Does Apple need to come clean about the 3G iPhone’s price?

I was in the Apple Store this weekend picking up my 3rd set of replacement iPhone earbuds (I gotta start checking my pants before washing them). As the Apple Store dude “checked me out” (meaning rang up my purchases, not mentally undressed me with his eyes) he noticed the earbuds and struck up a conversation:

“Hey, you have the iPhone?”.
“Yep,” I replied. (I’m quite the conversationalist).
“How do you like it?”
“I Love it.”
“You going to get the new one?”
“Oh really? Why not?”
“Well, it doesn’t really do anything my current one can’t, and it costs $15 a month more to use, not counting the $299 upfront cost”
“$10 a month”
“It only costs $10 a month more.”
“Oh, I thought you had to pay an extra $5 a month to get the 200 text messages I have now?”
“Oh, yeah, if you want the text, then yes, it’s $15 a month more”.

Now, I know for a fact that Apple’s employees have been told how to push the 3G iPhone, and what to tell the customers it costs. This guy knew it would be $15 a month for comparable service to what I have now, not $10. It seems to me that Apple, perhaps sensing there is no real selling point to the iPhone 3G that wasn’t there in the 1st gen iPhone, is really trying to push the “Wow, it’s so affordable now!” angle. Their slogan, “Twice as fast, half the price” is very misleading, and really needs a generous sprinkling of asterisks linking to footnotes. (Actually, they DO put an asterisk on the tagline in the Apple online store, just not on the giant front page ad. However, the asterisk seems to only apply to the “twice as fast” claim, not the “half the price”, perhaps implying that even the 2x speed increase may be up for debate).

+ + +

- _Exercise requirements_:
Use the blog post about the 3G iPhone's price to answer these:
(a) What was the writer picking up at the Apple Store?
(b) How many text messages does the writer say they have now?
(c) What slogan does the writer call very misleading?

- _Information supplied_:
+ + +

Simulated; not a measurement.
{"material": "amorphous SiO₂/largely crystalline HfO₂ with an oxide layer of 50% Be and 50% Y", "family": "dipole layers between amorphous silica and largely crystalline hafnia", "design": {"dopant": "Be", "codopant": "Y", "share": 50}, "added_cations_1e14_per_cm2": {"Be": 3.63, "Y": 3.63}, "method": "Learned potentials made this structure. NEP89 quenched the two films, and PET-MAD relaxed them, and then, with every mass set to 25 u, melted the middle of the stack at 5000 K, held it at 3200 K for 4.5 ps, cooled it to 1400 K in 9 ps and then to 100 K, and relaxed it. r²SCAN at 500 eV (PAW, Γ point, dipole correction) then relaxed it for up to 12 steps, towards 0.12 eV/Å. Atoms tagged 0 stayed where the potentials put them, and those tagged 2 moved as one body. The undoped stacks' and crystalline oxides' values were calculated beforehand in the DFT code, with the same PAW files. A threshold shift is the vacuum step of a blank, which is the same stack with a layer of HfO₂, less this stack's.", "check_against_measurements": "This method missed its check: for six elements, differences between mean shifts were 0.32 V off, where 0.25 was allowed and predicting no change gives 0.44. That supports a large change's direction, and not its size. The other quantities are unchecked. No measured shift was compared for Be. Measured with Y alone, in other stacks: −0.14 V for 0.1 nm of its oxide, and −0.22 V for 0.7 nm (Zheng et al., IEEE Transactions on Electron Devices, 2022).", "limits": "There is no silicon channel, gate metal or fixed charge, and the layer was put at the interface by hand. The potentials have no explicit long-range electrostatics. PET-MAD's energies favour large dipoles more than r²SCAN's do, so it probably exaggerates differences between layers. The slab's free faces can set its gap. The melt's height is fixed by an assumed volume for each oxide, which the added thickness mostly repeats.", "note": "This is one small glass. Its step scatters from glass to glass by 0.6 to 1.2 V, depending on the layer, so only the mean of many is a prediction. A state's shares are as the DFT code divides it among the atoms, and another division would give other shares.", "zero_of_the_shifts": "The blank only adds HfO₂ to HfO₂, which should shift nothing, yet its vacuum step lies 0.26 ± 0.05 V from that of the stack with no layer, for an unknown cause. So the zero of these shifts is unsure by about that much, and those from the blank were mostly more negative than the measured ones. This layer's mean shift is negative from the blank and positive from the stack with no layer, so the calculation doesn't show which way it moves a threshold.", "threshold_shift_of_all_cells_V": {"mean": -0.148, "standard_error": 0.07, "cells": 128, "mean_from_the_stack_with_no_layer": 0.117}, "r2SCAN": {"vacuum_step_hafnia_less_silica_eV": -2.035, "slab_gap_eV": 3.81, "highest_filled_state_shares": {"O": 0.93, "Si": 0.03, "Hf": 0.02, "Be": 0.02, "Y": 0.0}, "lowest_empty_state_shares": {"O": 0.39, "Si": 0.0, "Hf": 0.61, "Be": 0.0, "Y": 0.0}, "threshold_shift_V": 1.07, "largest_force_left_eV_per_angstrom": 0.06, "dopants": {"Be": {"effective_coordination_number": 3.17, "oxygen_bond_angstrom": 1.581, "share_of_its_oxygens_on_Si": 0.55, "share_of_its_oxygens_on_Hf": 0.45}, "Y": {"effective_coordination_number": 5.83, "oxygen_bond_angstrom": 2.269, "share_of_its_oxygens_on_Si": 0.44, "share_of_its_oxygens_on_Hf": 0.5}}, "Si_O_Si_bridges": 42, "oxygens_on_one_Si": 12, "O_O_bonds": 0}, "HSE06_on_that_structure": {"vacuum_step_hafnia_less_silica_eV": -2.195, "slab_gap_eV": 4.864}, "structure_from_the_learned_potentials": {"cell_angstrom": [10.5, 10.5, 28.0], "elements": "O Si Si Si O O O Si O O O O O O O Si O O Si Si O O Si O O Si O O Si O Si O Si O Si O O O Si O O O O O Si Si O O O Si O O O O Si O O Si O O O O O Si O Si O Si Si Si O O O O Hf O O O Hf Hf O Hf O Hf Hf O O Hf O O O O Hf O O O O Hf Hf O O O Hf O O Hf O O O O Hf O Hf Hf O O Hf Hf Hf O O O O O O O O O Hf O O Hf Hf Hf Hf O O O O Hf O O O O Be Be O Be O O O O Y O O O Y O Y Y Be O", "tags": "000101011001010100111011011100010111100000010000100101010111101011000101121212111112222212121112122222221121222112121211212212111121221211222111111111111111111111", "positions_angstrom": [[7.743, 0.365, 5.38], [9.655, 6.299, 7.999], [7.18, 1.645, 6.256], [8.261, 6.776, 10.722], [1.966, 5.513, 5.583], [2.87, 4.04, 9.533], [10.245, 7.582, 7.214], [2.057, 9.151, 10.103], [1.389, 0.004, 10.707], [6.762, 8.245, 5.186], [7.498, 1.3, 7.834], [9.626, 1.227, 10.778], [8.402, 5.485, 7.349], [5.71, 9.828, 12.003], [0.429, 5.288, 7.921], [9.134, 0.917, 12.351], [3.124, 0.401, 6.607], [3.268, 7.054, 7.345], [0.569, 6.756, 11.5], [3.429, 3.323, 13.623], [7.029, 5.77, 10.645], [9.973, 4.476, 5.629], [5.431, 6.111, 10.977], [5.083, 4.792, 11.776], [5.882, 6.712, 7.174], [8.556, 4.503, 14.372], [7.426, 8.115, 10.891], [7.219, 10.406, 9.936], [1.796, 0.036, 7.477], [5.55, 1.588, 6.056], [4.544, 6.226, 7.932], [1.049, 7.93, 10.481], [3.195, 3.532, 8.023], [9.163, 6.801, 9.4], [1.982, 4.016, 10.868], [7.958, 1.809, 13.095], [10.039, 3.811, 14.188], [1.057, 1.199, 8.371], [6.973, 10.341, 8.382], [4.412, 6.795, 5.047], [4.245, 4.676, 7.549], [9.366, 8.758, 5.195], [4.045, 2.17, 8.132], [5.049, 3.447, 13.916], [7.913, 9.271, 5.775], [8.308, 4.665, 5.952], [7.144, 5.593, 5.148], [2.264, 9.379, 8.522], [2.71, 4.02, 12.322], [2.872, 6.86, 5.767], [5.365, 10.351, 8.024], [4.716, 6.4, 9.533], [7.734, 9.245, 7.424], [3.507, 8.968, 10.734], [6.051, 6.814, 5.562], [1.135, 2.661, 10.697], [7.751, 3.126, 5.926], [7.147, 9.606, 11.325], [10.44, 0.716, 13.306], [3.462, 9.459, 13.306], [1.192, 7.068, 12.953], [1.903, 3.441, 7.011], [1.026, 5.321, 10.916], [0.908, 4.65, 6.488], [2.442, 3.952, 14.863], [4.386, 8.872, 12.092], [0.64, 10.018, 6.506], [0.274, 8.526, 6.015], [4.538, 0.976, 7.174], [0.627, 1.281, 10.052], [1.712, 7.989, 5.377], [8.368, 9.979, 12.291], [7.788, 0.364, 15.604], [2.198, 5.75, 21.132], [10.271, 2.252, 18.781], [10.171, 2.255, 20.925], [1.704, 7.54, 15.488], [2.199, 9.251, 21.135], [4.749, 2.206, 18.766], [4.562, 5.817, 18.835], [5.141, 0.769, 14.586], [10.077, 5.574, 18.72], [0.716, 9.377, 17.284], [3.664, 9.249, 22.532], [6.329, 0.506, 21.43], [7.444, 2.258, 21.133], [4.916, 5.756, 20.948], [6.329, 7.504, 21.431], [9.568, 8.754, 14.622], [4.959, 0.503, 22.905], [6.348, 2.202, 17.236], [7.775, 4.006, 22.949], [10.043, 9.431, 18.811], [6.176, 3.982, 19.262], [0.889, 3.987, 19.242], [7.441, 9.256, 21.136], [8.945, 3.735, 18.487], [3.664, 2.249, 22.532], [8.921, 2.254, 22.513], [10.213, 7.505, 22.88], [7.773, 0.507, 22.948], [10.17, 5.754, 20.925], [3.663, 5.75, 22.53], [4.916, 9.255, 20.949], [0.493, 7.468, 19.103], [6.655, 1.877, 14.646], [2.516, 7.499, 22.949], [8.32, 8.912, 17.994], [2.516, 4.0, 22.948], [4.96, 7.501, 22.906], [1.084, 0.5, 21.413], [8.347, 6.078, 17.852], [2.252, 0.428, 17.364], [1.084, 3.999, 21.41], [7.405, 4.593, 13.278], [2.516, 0.499, 22.953], [7.223, 4.198, 17.542], [8.921, 5.753, 22.513], [2.005, 7.543, 17.45], [3.694, 3.964, 18.986], [10.215, 4.001, 22.881], [7.437, 8.065, 15.434], [10.212, 0.504, 22.881], [4.96, 4.003, 22.907], [6.002, 7.483, 19.239], [4.917, 2.256, 20.95], [3.488, 2.094, 17.147], [5.858, 9.286, 17.321], [4.548, 9.194, 18.887], [3.396, 7.508, 19.195], [2.199, 2.248, 21.135], [6.97, 7.523, 17.312], [1.084, 7.501, 21.411], [8.92, 9.254, 22.513], [7.212, 0.279, 17.595], [7.443, 5.755, 21.134], [0.65, 5.609, 17.059], [8.921, 0.775, 18.566], [7.774, 7.504, 22.947], [6.329, 4.005, 21.431], [10.169, 9.254, 20.925], [0.774, 2.136, 17.008], [0.911, 0.54, 19.258], [3.582, 0.492, 19.041], [8.74, 7.472, 14.813], [3.664, 0.428, 14.151], [4.991, 7.347, 12.0], [8.261, 9.439, 15.102], [7.782, 3.668, 15.606], [2.147, 0.256, 15.318], [9.106, 6.002, 14.806], [9.454, 6.667, 11.823], [0.89, 5.706, 14.669], [3.244, 9.152, 17.291], [2.953, 1.786, 13.546], [6.107, 0.516, 19.307], [2.334, 3.964, 17.292], [3.25, 5.934, 17.265], [0.942, 2.067, 14.628], [1.197, 9.117, 14.087], [5.932, 4.366, 12.934], [5.898, 5.729, 17.203]]}, "structure_after_r2SCAN": {"cell_angstrom": [10.5, 10.5, 28.0], "elements": "O Si Si Si O O O Si O O O O O O O Si O O Si Si O O Si O O Si O O Si O Si O Si O Si O O O Si O O O O O Si Si O O O Si O O O O Si O O Si O O O O O Si O Si O Si Si Si O O O O Hf O O O Hf Hf O Hf O Hf Hf O O Hf O O O O Hf O O O O Hf Hf O O O Hf O O Hf O O O O Hf O Hf Hf O O Hf Hf Hf O O O O O O O O O Hf O O Hf Hf Hf Hf O O O O Hf O O O O Be Be O Be O O O O Y O O O Y O Y Y Be O", "tags": "000101011001010100111011011100010111100000010000100101010111101011000101121212111112222212121112122222221121222112121211212212111121221211222111111111111111111111", "positions_angstrom": [[7.743, 0.365, 5.38], [9.655, 6.299, 7.999], [7.18, 1.645, 6.256], [8.304, 6.714, 10.708], [1.966, 5.513, 5.583], [2.843, 4.022, 9.529], [10.245, 7.582, 7.214], [2.112, 9.025, 10.072], [1.493, -0.118, 10.708], [6.762, 8.245, 5.186], [7.498, 1.3, 7.834], [9.72, 1.051, 10.749], [8.402, 5.485, 7.349], [5.75, 9.658, 11.904], [0.429, 5.288, 7.921], [9.268, 0.689, 12.311], [3.124, 0.401, 6.607], [3.268, 7.054, 7.345], [0.599, 6.656, 11.427], [3.717, 3.076, 13.428], [7.127, 5.654, 10.606], [9.973, 4.476, 5.629], [5.523, 5.923, 10.93], [5.24, 4.557, 11.688], [5.882, 6.712, 7.174], [8.891, 4.169, 14.085], [7.422, 8.034, 10.717], [7.267, 10.407, 9.931], [1.796, 0.036, 7.477], [5.55, 1.588, 6.056], [4.544, 6.226, 7.932], [1.102, 7.782, 10.367], [3.195, 3.532, 8.023], [9.253, 6.748, 9.431], [1.999, 3.91, 10.879], [8.132, 1.624, 13.026], [10.368, 3.466, 13.86], [1.057, 1.199, 8.371], [6.973, 10.341, 8.382], [4.412, 6.795, 5.047], [4.245, 4.676, 7.549], [9.366, 8.758, 5.195], [4.045, 2.17, 8.132], [5.343, 3.154, 13.735], [7.913, 9.271, 5.775], [8.308, 4.665, 5.952], [7.144, 5.593, 5.148], [2.264, 9.379, 8.522], [2.806, 3.952, 12.314], [2.872, 6.86, 5.767], [5.365, 10.351, 8.024], [4.772, 6.306, 9.53], [7.734, 9.245, 7.424], [3.571, 8.734, 10.649], [6.051, 6.814, 5.562], [1.25, 2.498, 10.776], [7.751, 3.126, 5.926], [7.198, 9.503, 11.251], [10.575, 0.418, 13.239], [3.587, 9.199, 13.213], [1.359, 6.92, 12.814], [1.903, 3.441, 7.011], [0.945, 5.138, 10.967], [0.908, 4.65, 6.488], [2.798, 3.598, 14.748], [4.478, 8.643, 11.988], [0.64, 10.018, 6.506], [0.274, 8.526, 6.015], [4.538, 0.976, 7.174], [0.718, 1.159, 10.06], [1.712, 7.989, 5.377], [8.426, 9.777, 12.251], [8.048, -0.058, 15.324], [2.686, 5.331, 20.841], [10.71, 1.844, 18.512], [10.659, 1.836, 20.635], [2.176, 7.089, 15.251], [2.687, 8.832, 20.844], [5.222, 1.81, 18.487], [5.032, 5.409, 18.561], [5.32, 0.474, 14.467], [10.53, 5.161, 18.433], [1.132, 8.997, 16.915], [4.152, 8.83, 22.242], [6.817, 0.088, 21.14], [7.932, 1.839, 20.842], [5.404, 5.337, 20.658], [6.817, 7.086, 21.14], [9.847, 8.394, 14.387], [5.447, 0.084, 22.614], [6.776, 1.792, 16.911], [8.263, 3.588, 22.658], [10.51, 9.014, 18.482], [6.656, 3.546, 18.982], [1.35, 3.576, 18.975], [7.929, 8.837, 20.845], [9.413, 3.332, 18.202], [4.152, 1.83, 22.242], [9.409, 1.836, 22.222], [10.702, 7.086, 22.589], [8.261, 0.089, 22.657], [10.658, 5.335, 20.635], [4.151, 5.331, 22.24], [5.404, 8.836, 20.658], [0.962, 7.072, 18.808], [6.835, 1.554, 14.588], [3.004, 7.08, 22.658], [8.78, 8.491, 17.669], [3.004, 3.581, 22.658], [5.448, 7.082, 22.615], [1.573, 0.081, 21.123], [8.792, 5.672, 17.585], [2.7, 0.07, 17.13], [1.572, 3.581, 21.12], [7.696, 4.382, 13.054], [3.004, 0.08, 22.663], [7.697, 3.828, 17.272], [9.409, 5.335, 22.222], [2.474, 7.114, 17.187], [4.17, 3.564, 18.738], [10.703, 3.582, 22.59], [7.727, 7.636, 15.095], [10.7, 0.086, 22.59], [5.448, 3.584, 22.616], [6.478, 7.068, 18.956], [5.405, 1.838, 20.659], [3.938, 1.711, 16.914], [6.296, 8.861, 17.06], [4.995, 8.787, 18.612], [3.863, 7.099, 18.938], [2.687, 1.83, 20.844], [7.408, 7.106, 16.997], [1.572, 7.082, 21.12], [9.408, 8.835, 22.222], [7.676, -0.166, 17.321], [7.931, 5.336, 20.843], [1.09, 5.196, 16.793], [9.396, 0.347, 18.256], [8.262, 7.085, 22.657], [6.817, 3.586, 21.141], [10.658, 8.836, 20.635], [1.2, 1.77, 16.766], [1.382, 0.114, 18.962], [4.056, 0.096, 18.79], [9.06, 7.084, 14.472], [3.851, 0.168, 13.986], [5.092, 7.129, 11.98], [8.5, 9.045, 14.75], [8.162, 3.346, 15.348], [2.528, 0.033, 15.1], [9.503, 5.635, 14.573], [9.488, 6.681, 11.829], [1.288, 5.331, 14.35], [3.655, 8.77, 17.044], [3.23, 1.551, 13.23], [6.587, 0.12, 19.021], [2.763, 3.573, 17.055], [3.714, 5.528, 17.015], [1.248, 1.766, 14.379], [1.467, 8.79, 14.119], [6.225, 4.084, 12.748], [6.343, 5.32, 16.927]]}, "run_times": ["melt and quench of 2 cells with the learned potential PET-MAD, 64 runs (162 atoms): 2,547 to 5,842 s each on 4 vCPUs (AMD EPYC, Intel Xeon).", "r²SCAN relaxation, 128 runs (162 atoms): 96 to 943 s each on 16 vCPUs (AMD EPYC, Intel Xeon).", "HSE06 single point, 4 runs (162 atoms): 410 to 901 s each on 16 vCPUs (AMD EPYC, Intel Xeon)."]}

+ + +

- _Result for this exercise_:
(a) A 3rd set of replacement iPhone earbuds
(b) 200
(c) “Twice as fast, half the price”